HOW TO COMPLETE THIS TASK:
According to the passage on missing frogs and power failures, up to how many mozzies can bats eat in an hour?

PROVIDED TEXT:
########################################

And they do so in very committed way — they die and disappear. Check outside your home tonight and if there is quiet — aside from South Africa’s national anthem, the Wail of Sirens — where the evening chorus usually strikes up, there is something badly wrong with where you live.

I live on a ridge in Roodepoort, so I don’t normally hear the frog song, but down in the valley near my brother’s home there is a nightly chorus to rival Oppikoppi. Or at least there should be. He hasn’t heard more than an occasional ribbit for weeks. And that’s with all the rain we’ve had.

Something is wrong.

And next to follow are the predators that eat the froggies. Not French chefs, but the herons, storks, kingfishers and snakes. If you haven’t seen an egret or the normally ubiquitous greyheaded heron for some time, it might be because there are no more froggies in the pond.

We’ve had three days of warmish sunshine up in Joeys now, but I haven’t seen more than one or two lost mosquitoes buzzing about as aimlessly as a night editor at Sowetan. I also haven’t seen the swarms of swallows and swifts that usually turn the gloaming sky into a wild spirograph of birds. I haven’t seen too many bats about either — and bats can eat up to 600 mozzies an hour, returning doubled in weight to hang about where bats hang out.

Something is wrong.

Granted, this imbalance may just be temporary. We should jolly well hope so, because we have quite enough havoc and tragedy and chaos to deal with ourselves.

If nature gives us signposts and indicators of when something is wrong or out of kilter — and remember the balance is very, very delicate — what indicators are there in society when things go wrong?

Well, firstly the lights go out.

I did a little arithmetic — simple grade-three stuff most government officials should be able to handle — and I worked out that the few power failures that have hit little old me in my little one-man business have added up to R3 177,50 this month alone. That’s in the form of four times as much travelling because I couldn’t email urgent things, faxes, parcels, couriers, salaries, time wasted because I lost data, the cost of a UPS and cables, unnecessary phone calls, food that went off in the freezer and had to be replaced, driving five times the distance just to find a working ATM, and on and on.

########################################

SUPPLIED MATERIAL:
orthorhombic In8P7As in Fmm2 was studied in HSE06@PBE, where its computed Eg (direct) equals 1.182 eV.
Within GW (G₀W₀@PBE), SnSiO4 in Cmmm (-1% uniaxial strain along [001]) is found to have a computed electronic band gap of 3.8 eV.
Within PBE+D3(BJ), rhombohedral HfSSe in R3m is found to have a V/N of 23 Å³/atom.
Experimentally, BaCu3O4 (Cmmm) has a = 5.54, b = 10.97, c = 3.94 Å (diffraction, on the paper's own axes). Within LDA, orthorhombic barium copper oxide BaCu3O4 in Cmmm is found to have a cell parameter a of 5.420 Å, a cell parameter along the b axis of 10.85 Å, a c-axis lattice parameter of 3.859 Å, a mass density of 5.737 g/cm3, an average distance from each atom to its closest neighbor of 2.000 Å and a shortest O–neighbor distance in the first coordination shell of 1.886 Å.
Within LAK, trigonal zirconium molybdenum nitride ZrMoN2 in P-3m1 is found to have a N(E) within ~0.2 eV of EF of 0.303 states/eV per atom.
A freestanding sheet of lead tin oxide PbSn3O4 was studied in PBE, where its computed electronic band gap equals 2.8 eV.
Within PET-OMat-S (machine-learned potential), cubic LiAg intermetallic in Pm-3m (in the unit cell of ScAg) (remark: without LO-TO splitting) is found to have a highest Γ-point phonon frequency of 207 cm^-1.
Within LDA, cubic NiCuAl intermetallic in F-43m is found to have a N(E) within ~0.2 eV of EF of 0.538 states/eV per atom and a ⟨vF⟩ of 7.101 10⁵ m/s.
trigonal tantalum molybdenum sulfide Ta4MoS8 in P-3m1 (+0.75% uniaxial deformation along [0001]) was studied in PBE+D3(BJ), where its N(E) within ~0.4 eV of EF equals 0.486 states/eV per atom, its E_strained − E_unstrained equals 0.153 meV atom⁻¹ and its σ_uniaxial (tensile > 0) equals 0.534 GPa.
Within PBEsol, a sheet of SnCl5 is found to have a N(E) within ~0.2 eV of EF of 0.752 states/eV per atom.
tetragonal Au4NCl in I-4m2 was studied in WC, where its N(E) within ~0.2 eV of EF equals 0.236 states/eV per atom.
Ta3NbV2N6 in P321 (+1.6% biaxial strain in the (0001) plane, other dimensions held) was studied in PBEsol (remark: doubtful), where its N(E) within ~0.4 eV of EF equals 0.226 states/eV per atom.
Within PBEsol, NbMnIrNi in Pmm2 (-0.5% uniaxial strain along [100]) is found to have a V/N of 13 Å³/atom.
schafarzikite-type NiSb2O4 was studied in LDA (remark: not the ground state; doubtful: it includes the strain energy of another functional's geometry), where its formation energy per atom equals -1.3 eV atom⁻¹.
orthorhombic In2AlN2As in Imm2 (in the unit cell of In2GaN2As) was studied in SCAN, where its N(E) within ~0.2 eV of EF equals 0.026 states/eV per atom.
Within MACE-MPA-0 (machine-learned potential), tetragonal lead calcium ruthenium oxide PbCaRu2O6 in I-42m (-2% uniaxial deformation along [100]) is found to have a V/N of 12 Å³/atom.
Within PBE, cubic Al4Sb3As in P-43m is found to have a formation energy per atom of -0.2 eV atom⁻¹.
Within WC, monoclinic magnesium zinc oxide MgZn7O8 in Pm (-0.5% uniaxial deformation along [001]) is found to have an electron effective mass of 0.17 m0.
In4GaPAs4 in R3m (+2.4% uniaxial strain along [0001]) was studied in PBEsol, where its average transverse strain equals -0.532 %.
In experiments on WB2 (P63/mmc), the bulk modulus is 349 GPa (powder, ultrasonic). Within PBEsol, AlB2-type WB2 in P6/mmm is found to have a bulk elastic modulus of 341 GPa.
cubic BaSrZrTiO6 in F-43m (ε_biax = +1% in the (001) plane) was studied in r2SCAN, where its E_strained − E_unstrained equals 2.746 meV atom⁻¹ and its ⟨σ∥⟩ (tension positive) equals 3.504 GPa.
Within PBEsol, tetragonal indium lithium selenide InLiSe in P4/mmm is found to have a cell parameter a of 3.681 Å, a c-axis lattice parameter of 5.420 Å, a mass density of 4.540 g/cm3 and an average distance from each atom to its closest neighbor of 2.638 Å.
trigonal yttrium scandium indium nitride YScInN3 in P3m1 (ε_biax = -1.6% in the (10-10) plane) was studied in PBEsol (remark: without LO-TO splitting), where its highest Γ-point phonon frequency equals 602 cm^-1.
Within PBEsol, tetragonal copper thallium selenide Cu2TlSe2 in I4/mmm is found to have a N(E) within ~0.2 eV of EF of 0.450 states/eV per atom, an unscreened plasma energy averaged over polarisation directions of 3.327 eV, an ab-plane unscreened plasma frequency of 3.728 eV, a c-axis Drude plasma frequency of 2.328 eV, a mean ρ0 × λ over crystal directions of 20.66 10⁻¹⁶ Ω m² and a resistivity–mean free path product in the basal plane of 16.26 10⁻¹⁶ Ω m².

Formula  Case  Theory  Remark  Result
O vacancy with added N near the amorphous Al2O3/amorphous InGaZnO4 interface  2.0 Å into the amorphous Al2O3 from interface 2  HISS  one site in one model; not checked against measurements  E_bind of N (isolated-atom reference, positive = stable against loss of the atom), same charge 0 with and without the atom 5.69 eV
O vacancy with added N near the amorphous HfO2/amorphous InGaZn4O7 interface  6.7 Å into the amorphous InGaZn4O7 from interface 1  HISS  one site in one model; a lower structure may be missing; not checked against measurements  Eb(N) at EF = EC of a-InGaZn4O7 (vs. free N atom, Eb > 0 means bound) 4.99 eV
O vacancy with added N near the amorphous SiO2/amorphous InGaZnO4 interface  6.4 Å into the amorphous InGaZnO4 from interface 1  hybrid DFT (HSE06)  one site in one model; not checked against measurements  E_bind of N (isolated-atom reference, positive = stable against loss of the atom), same charge 0 with and without the atom 3.95 eV
an O vacancy with added N near the interface of amorphous Al2O3 on amorphous In3GaZn2O8  0.4 Å into the amorphous In3GaZn2O8 from interface 1  HISS  one site in one model; a lower structure may be missing; not checked against measurements  N binding energy with EF at midgap of a-In3GaZn2O8 (free-atom reference, positive = bound) -0.07 eV; Eb(N) at EF = EC of a-In3GaZn2O8 (vs. free N atom, Eb > 0 means bound) 3.23 eV
an O vacancy with added N near the interface of amorphous Al2O3 on amorphous InGa3Zn2O8  4.9 Å into the amorphous InGa3Zn2O8 from interface 1  hybrid DFT (HSE06)  one site in one model; a lower structure may be missing; includes a wider rearrangement of the stack; not checked against measurements  E_bind of N (isolated-atom reference, positive = stable against loss of the atom), same charge +2 with and without the atom 2.53 eV; N binding energy with EF at the valence band edge of a-InGa3Zn2O8 (free-atom reference, positive = bound) 3.88 eV; N binding energy with EF at midgap of a-InGa3Zn2O8 (free-atom reference, positive = bound) 2.53 eV
nitrogen-decorated oxygen vacancy close to the a-Al2O3/bixbyite-In2O3(001) interface  7.3 Å into the bixbyite In2O3 from interface 1  HISS  one site in one model; not checked against measurements  E_bind of N (isolated-atom reference, positive = stable against loss of the atom), same charge +2 with and without the atom 1.49 eV; E_bind of N (isolated-atom reference, positive = stable against loss of the atom), same charge +1 with and without the atom 2.54 eV; E_bind of N (isolated-atom reference, positive = stable against loss of the atom), same charge 0 with and without the atom 4.07 eV; binding energy with respect to free atomic nitrogen for a mid-gap Fermi level in bixbyite-type In2O3 (positive means favourable) 1.49 eV; energy cost of removing the bound N as a free atom with EF at the conduction band edge of bixbyite-phase In2O3 5.08 eV
O vacancy with added N near the amorphous HfO2/amorphous InGa3Zn2O8 interface  6.3 Å into the amorphous InGa3Zn2O8 from interface 1  hybrid DFT (HSE06)  one site in one model; not checked against measurements  E_bind of N (isolated-atom reference, positive = stable against loss of the atom), same charge +1 with and without the atom 4.36 eV; E_bind of N (isolated-atom reference, positive = stable against loss of the atom), same charge 0 with and without the atom 4.07 eV; Eb(N) at EF = EC of a-InGa3Zn2O8 (vs. free N atom, Eb > 0 means bound) 5.18 eV
O vacancy with added N near the amorphous Al2O3/amorphous InGaZn4O7 interface  0.1 Å into the amorphous Al2O3 from interface 1  hybrid DFT (HSE06)  one site in one model; a nearby site is lower; a lower state of another sort isn't counted; a lower structure may be missing; not checked against measurements  Eb(N) at EF = EC of a-InGaZn4O7 (vs. free N atom, Eb > 0 means bound) 5.32 eV
an O vacancy with added N near the interface of amorphous HfO2 on amorphous In2O3  1.0 Å into the amorphous HfO2 from interface 1  hybrid DFT (HSE06)  one site in one model; a lower structure may be missing; includes a wider rearrangement of the stack; not checked against measurements  E_bind of N (isolated-atom reference, positive = stable against loss of the atom), same charge +2 with and without the atom 2.84 eV; N binding energy with EF at the valence band edge of a-In2O3 (free-atom reference, positive = bound) 6.23 eV; N binding energy with EF at midgap of a-In2O3 (free-atom reference, positive = bound) 4.19 eV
First-principles data

[PET-MAD-S 1.6 (machine-learned potential)] HfSi₄C₅ (R3m, No. 160): lowest zone-center optical phonon frequency (negative if imaginary) = 57.94 cm-1
[GGA-PBE] MgInAlO₄ (R3m, No. 160), uniaxially strained by +2% along [11̄00]: mean ε_trans = -0.628 %
[SevenNet-0+D3(BJ) (machine-learned potential)] AlB5N6 (Amm2): average volume per atom = 9.5 Å3/atom
[GGA-PBEsol] MgZnO₂ (R3̄m, No. 166), uniaxially strained by +2% along [0001]: static k value = 17.4
[MACE-MPA-0 (machine-learned potential)] Ga7AlN2As6 (R3m): C44 = 30.29 GPa
[TASK] Ba2TiPbO6 (Fm-3m): effective mass of electrons = 0.36 m₀
[r2SCAN+rVV10] bcc vanadium, P = 20 GPa: density of states N(E) averaged over approximately E_F ± 0.2 eV = 1.494 states/eV per atom, mean carrier speed at the Fermi energy = 4.603 10⁵ m/s, direction-averaged ω_p = 9.080 eV, ⟨ρλ⟩ (orientational average) = 3.223 10⁻¹⁶ Ω m² [experiment: V (Im-3m) at ambient pressure: plasma energy 4.92 eV (from infrared Drude fit, optical)]
[PBE0@PBE] KPbCl3 (Pm-3m): calculated band-gap energy = 3.46 eV
[HSE06 hybrid DFT] InAlP2 (P-4m2): calculated direct band gap = 2.547 eV [experiment: Al0.5In0.5P (alloy, F-43m): smallest direct gap 2.69 eV (film, 5 K)]
[vdW-DF-cx] WMo (Cmmm, No. 65), +2% (100) biaxial strain: total DOS at the Fermi energy = 0.527 states/eV per atom, mean carrier speed at the Fermi energy = 7.807 10⁵ m/s
[optB88-vdW] Y₂Bi₂AsCl (P3m1, No. 156), at the lattice parameters of Y₂Bi₂PCl: density of states N(E) averaged over approximately E_F ± 0.4 eV = 0.677 states/eV per atom
[r2SCAN meta-GGA] Mg₂Zn₃Cd₃O₈ (Pm, No. 6): calculated band-gap energy = 0.98 eV
[HSE06 hybrid DFT] BiPbAsI₂ (P6̄m2, No. 187) (remark: doubtful: the step to a band edge, which was taken from another method's bands, may not hold here): calculated band-gap energy = 0.00 eV
[PBE+U] NaNiMo₂O₈ (P2/c, No. 13): lattice parameter a = 9.841 angstrom, b = 5.767 angstrom, lattice parameter c = 5.042 angstrom, lattice angle β of the conventional cell = 90.50 °
[PBEsol+D3] AgNO₃ (silver nitrate) (R3m, No. 160): effective mass of electrons = 0.80 m₀
[RPBE] HfVN₂ (P6̄m2, No. 187) (remark: doubtful): mean carrier speed at the Fermi energy = 3.371 10⁵ m/s
[BLYP] Mg₂Cd₄S₃Se₃ (P3m1, No. 156) (remark: doubtful: it includes the strain energy of another functional's geometry): E_f = -0.93 eV atom⁻¹
[DFT-LDA] CsSbF₆ (cesium hexafluoroantimonate) (R3̄, No. 148): lowest zone-center optical phonon frequency (negative if imaginary) = 84.26 cm-1, average ε_∞ = 2.283, long-wavelength refractive index n_∞ averaged over polarisation directions = 1.511, extraordinary minus ordinary refractive index = 0.012 [experiment: refractive index 1.406 (powder, at 589 nm, along c, grain immersion in white light)]
[PBE0] matlockite PbFCl: calculated direct band gap = 5.283 eV [experiment: optical gap 4.59 eV (single crystal, transmission edge)]
[CHGNet 0.3.0 (machine-learned potential)] Cs₂PtAuF₆ (Fm3̄m, No. 225): average volume per atom = 19.7 Å3/atom
[r2SCAN meta-GGA] tetragonal PbTiO3 (P4mm), +1.6% uniaxial strain along [110]: harmonic mean of the directional hole effective masses = 0.517 m₀, strain energy = 1.702 meV per atom, uniaxial stress (+ tensile, − compressive) = 2.195 GPa
[GGA-PBEsol] GeO₂ (germanium dioxide) (C2/c, No. 15), -0.5% (001) biaxial strain: strain energy = 0.368 meV per atom, average of the two in-plane principal stresses (tension taken as positive) = -0.353 GPa
[PET-OMAD-S (machine-learned potential)] α-magnesium bismuthide (P3̄m1, No. 164): lowest zone-center optical phonon frequency (negative if imaginary) = 54.91 cm-1
[GGA-PBEsol] GeP (germanium phosphide), two-dimensional crystal, biaxial strain ε_∥ = +1.2%: E_vac − E_CBM = 4.11 eV
[GGA-PBEsol] CSi₃ (P4̄m2, No. 115), [100]–[001] shear strain: +2.25% (remark: doubtful: it includes the strain energy of another functional's geometry): strain energy = 2.542 meV per atom
[rigid-ion Morse (force field)] MgGeO3 (C2/m): bulk modulus K = 124 GPa [experiment: MgGeO3 (ilmenite, R-3): bulk modulus 195 GPa]
[DFT-LDA] cubic diamond (carbon), +3% (001) biaxial strain: calculated direct band gap = 4.852 eV [experiment: unstrained C (diamond, Fd-3m): smallest direct gap 7.4 eV (300 K)]
[GGA-PBEsol] B2 MgY, starting from the CsCl-type structure: bulk modulus K = 43 GPa [experiment: bulk modulus 42 GPa (Voigt average from measured stiffnesses)]
[GGA-PBEsol] Fe₃Ge₂ (P6̄m2, No. 187): bulk modulus K = 166 GPa
[SevenNet-l3i5 (machine-learned potential)] Cd2Zn2S3Se (Cm): bulk modulus K = 57 GPa
[optB86b-vdW] Nb₂Mo₂S₃Se₅ (P3m1, No. 156) (remark: doubtful): density of states N(E) averaged over approximately E_F ± 0.4 eV = 0.374 states/eV per atom
[GGA-PBEsol] rhombohedral LaFeO3 (R-3c), at 2 GPa: calculated direct band gap = 0.399 eV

########################################

TASK RESPONSE:
Up to 600.